Now please allow me to present my mindset. I am a person who likes to be prepared for every eventuality (just like a survivalist trained my the military). So if another man ever tried to "educate" me on how to best shape a child, I'll simply tell him to kindly mind his own business. If he persists, then I'll just knock his teeth out and the matter will end...
However, if a woman (or a group of women) ever approaches me on the same issue. Then I will be at a horrible disadvantage. As they only have to say: "You are a man, so you do not know. But we are all mothers, so we know exactly what we are talking about"... So regardless of whatever superior qualifications I may have in the academic fields - My position (just because I am a man) can easily be wiped out, even by an illiterate woman who just happens to be a mother. So what can I do in such a situation? It is against my own rules to knock a woman's teeth out. Therefore what option will I really have?

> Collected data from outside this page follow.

Relaxed structures from a DFT study of C at the coincidence interface of Cu(111) with N-terminated wurtzite AlN(000-1)

They can include metastable forms and reference structures, such as a clean host or a free molecule. Learned potentials proposed many of the starting structures, and made any amorphous part.

A periodic cell (Al36CCu88N36), relaxed in r2SCAN with the first 31 atoms held:
161
Lattice="8.849 2.1896 0 -6.3207 6.5687 0 0 0 24.7168" pbc="T T T"
N 1.268 1.197 20.802
N 4.221 1.946 20.802
N 7.165 2.668 20.793
N -0.849 3.388 20.788
N 2.096 4.128 20.802
N 5.052 4.867 20.788
N -2.939 5.585 20.788
N -0.002 6.317 20.793
N 2.95 7.044 20.793
Al 0.83 2.898 21.421
Al 3.788 3.657 21.421
Al -4.21 4.382 21.43
Al 6.73 4.368 21.43
Al -1.256 5.09 21.43
Al 1.677 5.837 21.444
Al -3.354 7.285 21.421
Al -0.411 8.023 21.444
Al 2.526 8.738 21.444
Cu -1.247 3.169 23.728
Cu 5.062 5.321 23.728
Cu -2.551 5.35 23.728
Cu -0.003 0.985 23.821
Cu 6.315 3.136 23.768
Cu 0.018 5.347 23.768
Cu 2.548 5.335 23.821
Cu -5.069 5.356 23.768
Cu -1.281 7.52 23.821
Cu 1.264 7.533 23.75
Cu 2.514 0.971 23.884
Cu 3.793 3.137 23.884
Cu 1.278 3.162 23.884
Cu -3.814 4.627 1.115
Cu -1.281 4.64 1.117
Cu 6.312 4.628 1.122
Cu -0.026 2.448 1.172
Cu 2.51 2.442 1.213
Cu 5.055 2.433 1.183
Cu 7.566 2.439 1.163
Cu 1.248 4.65 1.184
Cu 3.784 4.633 1.171
Cu -5.089 6.816 1.183
Cu -2.544 6.813 1.172
Cu -0.008 6.826 1.16
Cu 2.507 6.828 1.16
Cu -1.304 1.732 3.22
Cu 1.222 1.727 3.238
Cu 3.766 1.726 3.231
Cu 6.29 1.729 3.23
Cu -2.558 3.918 3.185
Cu -0.04 3.922 3.216
Cu 2.491 3.924 3.233
Cu 5.028 3.922 3.217
Cu -3.822 6.103 3.206
Cu -1.291 6.105 3.207
Cu 1.233 6.12 3.225
Cu 3.767 6.113 3.204
Cu 2.487 8.301 3.226
Cu -0.059 1.027 5.298
Cu 2.479 1.014 5.278
Cu -1.313 3.21 5.287
Cu 1.208 3.208 5.295
Cu 3.741 3.205 5.277
Cu 6.274 3.211 5.292
Cu -5.108 5.403 5.258
Cu -2.575 5.395 5.259
Cu -0.041 5.406 5.272
Cu 2.486 5.408 5.267
Cu 5.021 5.394 5.271
Cu -1.313 7.583 5.283
Cu 1.212 7.604 5.296
Cu 1.192 0.305 7.328
Cu 2.456 2.483 7.343
Cu 4.992 2.491 7.327
Cu -3.879 4.682 7.291
Cu -1.311 4.709 7.309
Cu 1.212 4.694 7.323
Cu 3.721 4.677 7.31
Cu -2.594 6.866 7.334
Cu -0.066 6.889 7.345
Cu 2.456 6.884 7.327
Cu -0.081 2.488 7.387
Cu 7.528 2.528 7.394
Cu 6.284 4.669 7.374
Cu 4.957 3.962 9.346
Cu -2.602 4.057 9.267
Cu 1.17 1.747 9.425
Cu 3.742 1.785 9.402
Cu 6.286 1.846 9.398
Cu 2.413 3.944 9.407
Cu -0.069 3.997 9.354
Cu 3.679 6.119 9.376
Cu -3.875 6.155 9.368
Cu 1.146 6.171 9.39
Cu 2.461 8.331 9.413
Cu -1.344 6.186 9.464
Cu -1.46 1.953 10.081
Cu 5.178 5.46 11.28
Cu 2.672 0.929 11.404
Cu 1.025 3.144 11.41
Cu 3.72 3.339 11.402
Cu -1.354 4.454 11.386
Cu -4.94 5.286 11.412
Cu 2.288 5.418 11.403
Cu 1.213 7.599 11.426
Cu -1.179 7.724 11.401
Cu 0.114 0.814 11.486
C -1.991 2.393 11.885
N -2.067 2.152 13.208
N 4.648 6.525 13.187
N -0.391 7.958 13.215
N 0.88 2.874 13.345
N 3.841 3.594 13.335
N -1.251 5.021 13.269
N 1.73 5.793 13.271
N -3.352 7.256 13.319
N 2.549 8.732 13.298
Al -2.924 5.546 13.806
Al 0.019 6.243 13.797
Al 1.304 1.181 13.907
Al 4.246 1.887 13.871
Al 7.178 2.568 13.858
Al -0.751 3.406 13.925
Al 2.147 4.09 13.877
Al 5.014 4.858 13.887
Al 2.971 7.011 13.865
N 7.165 2.651 15.744
N -2.936 5.555 15.745
N 0.018 6.285 15.736
N 1.28 1.182 15.803
N 4.239 1.907 15.78
N -0.83 3.358 15.792
N 2.129 4.104 15.789
N 5.084 4.842 15.763
N 2.969 7.026 15.766
Al 0.87 2.886 16.395
Al 3.813 3.612 16.378
Al 6.754 4.343 16.398
Al -4.195 4.36 16.38
Al -1.253 5.082 16.363
Al 1.699 5.808 16.369
Al -3.349 7.256 16.373
Al -0.405 7.98 16.372
Al 2.539 8.729 16.376
N 0.852 2.896 18.293
N 3.804 3.629 18.281
N 6.746 4.353 18.283
N -1.253 5.085 18.268
N 1.694 5.819 18.275
N 4.644 6.55 18.276
N -3.358 7.274 18.282
N -0.408 8.002 18.273
N 2.53 8.737 18.276
Al 1.274 1.19 18.892
Al 4.227 1.925 18.891
Al 7.169 2.651 18.896
Al -0.837 3.384 18.886
Al 2.115 4.119 18.892
Al 5.061 4.85 18.89
Al -2.935 5.574 18.886
Al 0.009 6.301 18.889
Al 2.956 7.036 18.888

A periodic cell (Al36CCu88N36), relaxed in r2SCAN with the first 31 atoms held:
161
Lattice="8.849 2.1896 0 -6.3207 6.5687 0 0 0 24.7168" pbc="T T T"
N 1.268 1.197 20.802
N 4.221 1.946 20.802
N 7.165 2.668 20.793
N -0.849 3.388 20.788
N 2.096 4.128 20.802
N 5.052 4.867 20.788
N -2.939 5.585 20.788
N -0.002 6.317 20.793
N 2.95 7.044 20.793
Al 0.83 2.898 21.421
Al 3.788 3.657 21.421
Al -4.21 4.382 21.43
Al 6.73 4.368 21.43
Al -1.256 5.09 21.43
Al 1.677 5.837 21.444
Al -3.354 7.285 21.421
Al -0.411 8.023 21.444
Al 2.526 8.738 21.444
Cu -1.247 3.169 23.728
Cu 5.062 5.321 23.728
Cu -2.551 5.35 23.728
Cu -0.003 0.985 23.821
Cu 6.315 3.136 23.768
Cu 0.018 5.347 23.768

Such was the case with my own father (after my mother's death). Many women (borderline illiterate as well as sadistic) approached him regarding my upbringing. To which he always had to take a very hard stand to protect me. So I am today very thankful to him for doing that. But, there is always a very heavy price to pay for standing your own ground. He did that, and so as I grew a little older, he and I stuck to one simple understanding - Which believe it or not, was so solid that it even defeated peer pressure (which is why I am happy to report that I am not a smoker, not a drinker, nor have I even tried any drugs of any kind).
Anyway the understanding which I had (and still do have) with my father is that as long as I don't to anything that will bring lasting shame upon my household (like robbing a bank, or worse, becoming gay). Then everything else goes (be it good, or even slightly bad)...
So I hope everyone now understands me and my point of view. I am only here to brainstorm, and secondly, to get to know mothers of today (so I can make an accurate psycho profile, and so plan according to it should the need ever come). I of course am only able to think in military terms, so I first really need to identify who is a friend and who is a foe.